Rendezvous with Disaster

 

 

T
HE SUBSTANTIAL
market town of Chambersburg, Pennsylvania, seemed unusually quiet, even for a Sunday, after the noisy passage of troops of the Army of Northern Virginia during the week. The houses and stores were shuttered, and the front doors of the Franklin Hotel were locked. Citizens dressed for the Sabbath moved with wary curiosity about the streets.

They were hostile but not apprehensive, as the Confederate soldiers had not committed acts of vandalism or abused the inhabitants. On the contrary, the troops had been highly good-humored in the face of taunts and insults.

Despite the good-humor of the soldiers and the strict discipline maintained by their officers, Lee’s army had levied heavily on the storekeepers and the citizens of the bountiful Pennsylvania countryside. They had been orderly about it, all very businesslike, giving scrip in their own money for everything they confiscated. These items included boots, suits, shoe leather, horseshoes, bacon, flour, coffee, sugar, sauerkraut, and neat’s-foot oil. The list was endless.

The enemy troops seemed in need of every necessity for living, and the enlisted men displayed a passion for stealing hats which defied the most rigid supervision. The soldiers would put up with anything—patches, ill-matching clothes, broken shoes or none—except the absence of a hat. Marching through the Northern towns, the men became very adept at snatching hats from the heads of civilians standing on the sidewalk. They would quickly ball the hats up and tuck them under their arms. Even if an officer tried to recover the property of an outraged civilian, he could not well stop several miles of soldiers to search under each arm.

The Chambersburg citizens had also seen hundreds of cattle and horses that, by their silkiness in comparison to the Confederates’ animals, they recognized as having belonged to their own people.

Yet in Chambersburg all had not been taken. As the requisitioning officers had been courteous, the citizens surrendered only what was visible, and stores still remained in locked cellars. The natives knew from rumors that the last of the enemy troops had passed through the town.

Six divisions of infantry were now camped outside of Chambersburg on farms along the roads to the north and northeast. There the hard-bitten troops were taking their own Sunday ease—bathing their sore feet in the creek, mending their poor clothes, and eating more heartily than they had in months. They carried very little equipment, far less than the civilians had seen on any of their own soldiers. Some carried only a canteen and knapsack stenciled with the faded letters of V
ERMONT
, M
ASS
., or N.J.—relics of old battlefields. Filling their knapsacks from the quartermaster wagons, the lean men looked very unwarlike, and no stranger coming upon their cheerful camps would have suspected them of being an invading army in the enemy’s country.

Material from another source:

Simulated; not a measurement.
{"formula": "CeY2I6", "space_group": "C2/m", "property": "Bader charges", "method": {"name": "r²SCAN+rVV10, with Bader's analysis of the density", "program": "our DFT code", "known_error": "In our tests on over 100 crystals, our DFT code's and VASP's mean charges of an element differed by 0.01 e in the median, and by about 0.3 e at most, in perchlorates, where our DFT code's match a calculation with all the electrons."}, "notes": ["A Bader charge is not an oxidation state: in a salt it's usually smaller, and in an alloy it also counts how the atoms share the space.", "Our own script averages the atoms' charges, and gives any maximum of the density on a bond between two like atoms of a non-metal or metalloid to those atoms.", "The values leave out spin–orbit coupling.", "The remaining notes are on the crystal's structure and ground state.", "r²SCAN leaves the 4f electron of trivalent Ce at the Fermi level, which can make an insulator a metal. A partly filled 4f shell has several states in r²SCAN, and a calculation can end in one that is up to 0.1 eV per atom above the lowest.", "Beside the open 4f shell of trivalent Ce, Eu or Yb, the gap in r²SCAN+rVV10 usually opens at the 4f levels, and was 4 to 8 times too narrow in our tests on five oxides.", "With spin–orbit coupling a gap in r²SCAN+rVV10 is usually too narrow, so it needn't be nearer the real one than the gap without.", "r²SCAN+rVV10 can choose the wrong magnetic order, or give one to a crystal that really has none."], "values": {"mean_charges_e": {"Ce": 1.19, "Y": 1.64, "I": -0.74}, "mean_basin_volumes_Å3": {"Ce": 25.9, "Y": 18.2, "I": 45.9}}, "structure": {"cell": {"a": 16.79, "b": 4.129, "c": 10.511, "beta": 111.85}, "sites": [["Ce", "2a", 0, 0, 0], ["Y", "4i", 0.352, 0, 0.6991], ["I", "4i", 0.0168, 0, 0.3205], ["I", "4i", 0.2973, 0, 0.3719], ["I", "4i", 0.3477, 0, 0.9841]], "relaxed_in": "r²SCAN+rVV10", "starting_structure": "a calculated one from the Alexandria database"}, "ground_state": {"method": "r²SCAN+rVV10", "program": "our DFT code", "energy_above_hull_meV_per_atom": 39, "magnetic_order": "antiferromagnetic"}, "run_times": {"this_property": ["Our DFT code, r²SCAN+rVV10 single point with Bader charges (18 atoms, 60 k-points, spin-polarised): 81 s on 16 vCPUs (AMD EPYC)."]}}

Closer to town, their headquarters camp was pitched informally in the roadside grove called Shetter’s Woods, where picnics and Fourth-of-July celebrations were held in the shade. Canvas-topped wagons marked “U.S.” were parked without order beside a group of tents. The picketed horses of the staff officers, better mounts and in better condition than those in the cavalry that had come through town, foraged for grass. To and from one of the tents, indistinguishable from the others, officers and couriers came and went all through that warm Sunday of June 28, 1863.

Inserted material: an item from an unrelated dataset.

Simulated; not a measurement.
{"formula": "Cs2SBr6", "space_group": "Fm-3m", "property": "refractive index and optical absorption", "method": {"name": "r²SCAN+rVV10 by independent particles, moved to HSE06's gap, without excitons, local fields, phonons or spin–orbit coupling", "program": "dft", "known_error": "In our tests on 54 crystals with direct gaps over 1.2 eV, it missed the refractive index measured below the gap by 3% on average, while Abbe numbers were about a quarter too high, and absorption near the edge was often only half the measured."}, "notes": ["The onsets share the error of HSE06's gap. In our tests on 150 semiconductors to which it gave 1 to 4 eV, HSE06 missed the measured gap by 0.3 eV on average, and was up to about 1 eV too narrow in ionic ones.", "The remaining notes are on the crystal's structure and ground state.", "The gap of a halide in r²SCAN+rVV10 is typically 25 to 35% too narrow, by our tests."], "caution": "Some of these results are doubtful; see the notes after them.", "structure": {"cell": {"a": 10.577}, "sites": [["Cs", "8c", 0.25, 0.25, 0.25], ["S", "4a", 0, 0, 0], ["Br", "24e", 0.2375, 0, 0]], "relaxed_in": "r²SCAN+rVV10", "starting_structure": "a calculated one from the Open Quantum Materials Database"}, "values": {"refractive_index_at_long_wavelengths": 2.38, "electronic_permittivity": 5.68, "refractive_index_at_589_nm": 2.79, "abbe_number": null, "onset_of_direct_absorption_at_1_per_μm_eV": 2.46, "onset_above_band_gap_eV": 0.28, "onset_of_direct_absorption_at_10_per_μm_eV": 2.56, "direct_absorption_at_589_nm_per_μm": 0, "efficiency_of_an_ideal_solar_cell_0.5_μm_thick_by_direct_absorption_percent": 11.4}, "ground_state": {"method": "r²SCAN+rVV10", "program": "dft", "energy_above_hull_meV_per_atom": 0, "magnetic_order": "none"}, "notes_on_the_results": {"notes": ["Every transition is moved up by 0.52 eV, which makes the least direct gap 2.46 eV, as in HSE06. The band gap in HSE06 is 2.17 eV, and without phonons nothing is absorbed between the two.", "The transition across r²SCAN+rVV10's least direct gap, at L, is allowed: its Kane energy 2|p|²/m is 1.54 eV, as a mean over polarisations. That is summed over the 3 transitions within about 0.03 eV of the lowest. Another strong transition lies only 0.08 eV higher, and isn't counted.", "Up to 9 eV, the mean ε₂, smoothed by 0.1 eV, has peaks of 7.9 at 2.9 eV, 8.1 at 3.3 eV, 10 at 3.9 eV and 5.1 at 8.5 eV.", "The index rises by 0.8802 from 656 to 486 nm, for an Abbe number of 2.0, which doesn't count, since the crystal absorbs at or near those wavelengths.", "Sunlight (AM1.5G) offers 11.1 mA/cm² above the band gap of 2.17 eV, of which a film 500 nm thick on a mirror, with no reflection at its front, absorbs 6.7 by direct transitions. With only the radiative loss of a perfect absorber with that gap, a film's efficiency would be 11.4%.", "Spin–orbit coupling, which is left out, narrows the band gap by 0.09 eV, and may move the onsets by as much.", "The remaining notes are on the crystal's structure and ground state.", "The crystal's relaxation began in space group I4/m with 9 atoms in the primitive cell, and ended within 0.03 Å of the higher symmetry of space group Fm-3m."]}, "run_times": {"this_property": ["HSE06 single point with band energies, 2 runs (9 atoms, 3×3×3 k-mesh): 8 s (bands at 1 k-point) and 16 s (bands at 5 k-points) on 16 vCPUs (Intel Xeon).", "r²SCAN+rVV10 single point with independent-particle optics, 2 runs (9 atoms, 4×4×4 k-mesh): 20 s (1 k-point for the optics, 19 empty bands) and 2.5 min (52 empty bands, k·p interpolation between the k-points) on 4 vCPUs (Intel Xeon).", "Together these used 18 vCPU-minutes."]}}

There was no air of urgency about their visits. Inside the tent, the gray-bearded general received the messengers calmly and talked with apparent good cheer. He was a powerfully built man in his mid-fifties, dressed neatly in a long gray jacket that had seen its best day, dark trousers in high black boots, and a medium-brimmed light-gray hat. There was no ornamentation on the simple uniform, and only the three stars of gold braid embossed on his collar suggested anything military. He wore neither sword nor revolver. His handsome, classically carved face was characterized by dignity and a vast composure, and there was in his presence an unmistakable bearing of leadership. Any stranger would have recognized Robert E. Lee on sight.

Captain James Power Smith, a staff officer who visited Lee’s headquarters, said: “He was a kingly man whom all men who came into his presence expected to obey.” Lee’s young son Robert added to that: “I always knew it was impossible to disobey my father.”

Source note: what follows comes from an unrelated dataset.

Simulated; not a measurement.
{"formula": "CrI2Br", "space_group": "C2/m", "property": "magnetic ground state among collinear orders", "method": {"name": "r²SCAN+U+rVV10 (U = 1 eV on Cr)", "program": "dft", "known_error": "On oxides and halides with a U in our tests, it told rightly whether a magnet has a net moment or is an antiferromagnet in 158 of 184, missed measured ordered moments by 0.3 μB on average, and gave an order to 10 of 11 that really have none. Its competing phases and elements may have used any of our builds. Put on one zero, their energies agreed within 0.13 meV per atom in nine of ten, but about one magnetic run in fifty ended in another state."}, "notes": ["The moments are spins alone, and a site's is that within a sphere whose radius is about 0.4 of its atom's shortest bond.", "The values with spin–orbit coupling rest on a further run, with no atom moved and the spins started along c. All the others leave it out.", "In our tests on five chlorides and bromides, the gap in r²SCAN with a U was up to 1.5 eV too narrow."], "caution": "Some of these results are doubtful; see the notes after them.", "structure": {"cell": {"a": 6.848, "b": 11.48, "c": 6.944, "beta": 108.26}, "sites": [["Cr", "4g", 0, 0.1612, 0], ["I", "8j", 0.2516, 0.1741, 0.7632], ["Br", "4i", 0.2078, 0, 0.2202]], "relaxed_in": "r²SCAN+U+rVV10 (U = 1 eV on Cr)", "starting_structure": "a calculated one from the Open Quantum Materials Database"}, "values": {"magnetic_order": "ferromagnetic", "kind_of_order_is_decided_in_this_method": true, "net_moment_μB_per_formula_unit": 3.0, "magnetisation_T": 0.27, "site_moments_μB": {"Cr": 3.04, "I": -0.1, "Br": -0.06}, "with_spin_orbit": {"sizes_of_spin_moments_μB": {"Cr": 3.05}, "net_spin_moment_μB_per_formula_unit": 3.02}, "without_it_on_the_same_k_points": {"sizes_of_spin_moments_μB": {"Cr": 3.04}, "net_spin_moment_μB_per_formula_unit": 3.0}, "list_of_orders": [{"order": "parallel spins", "energy_meV_per_magnetic_atom": 0}, {"order": "spins opposed in none of the Cr–Cr pairs at 3.70 Å, none at 3.99 Å and all at 6.94 Å", "energy_meV_per_magnetic_atom": 0.7}, {"order": "spins opposed in all of the Cr–Cr pairs at 3.70 Å, none at 3.99 Å and none at 6.94 Å", "energy_meV_per_magnetic_atom": 6.9}, {"order": "spins opposed in all of the Cr–Cr pairs at 3.70 Å, none at 3.99 Å and all at 6.94 Å", "energy_meV_per_magnetic_atom": 7.8}]}, "ground_state": {"method": "r²SCAN+U+rVV10", "program": "dft", "energy_above_hull_meV_per_atom": 9}, "notes_on_the_results": {"notes": ["By their coarse meshes of k-points, the list's energies can be several meV off.", "This is the lowest state found from 13 collinear starts. The list's distances and energies, per Cr, are from rougher runs with fewer k-points, on the structure relaxed from parallel spins. With the full k-points, and relaxed only where that promised a gain, the best other state lies 0.7 meV per Cr higher. The list leaves out further states, from +9.9 up."]}}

Shortly after noon the sound of axes on hardwood dimly reached the general’s camp. Under orders of his chief commissary officer, soldiers were breaking down the locked doors to the Chambersburg cellars, to levy on the secreted caches of supplies. Lee did not like to do things this way. But his people needed the food, especially for the sick, and Federal troops had ravaged his country until their own cupboard was bare. The enemy’s people would have to suffer some, too. General Lee stepped outside the stuffy tent, as if attracted by the crashing noises from town.

Colonel Charles Marshall, his bespectacled aide, watched him intently. He knew the signs of worry beneath the general’s air of calm. For two days Lee had been concealing his anxiety over the absence of any news from his cavalry. Lee’s army was farther north than any Confederate army had ever come, farther from any base, and for the first time since he assumed command General Lee had lost contact with his cavalry—the “eyes” of his army.

Thirty-year-old J. E. B. Stuart, a cadet at West Point when Lee was superintendent there, had served the Army of Northern Virginia as no other cavalry leader had served an army during the war. Skillful, meticulous, and aggressive in reconnaissance, Stuart, Lee said, had never brought him a piece of wrong information, and his screening of the army was flawless. Perhaps Stuart liked fighting for its own sake a little too much, and a tendency to vainglory led him occasionally into rather gaudy exploits, but he was a dedicated Confederate and an instinctive soldier, and he knew his role in this desperate invasion.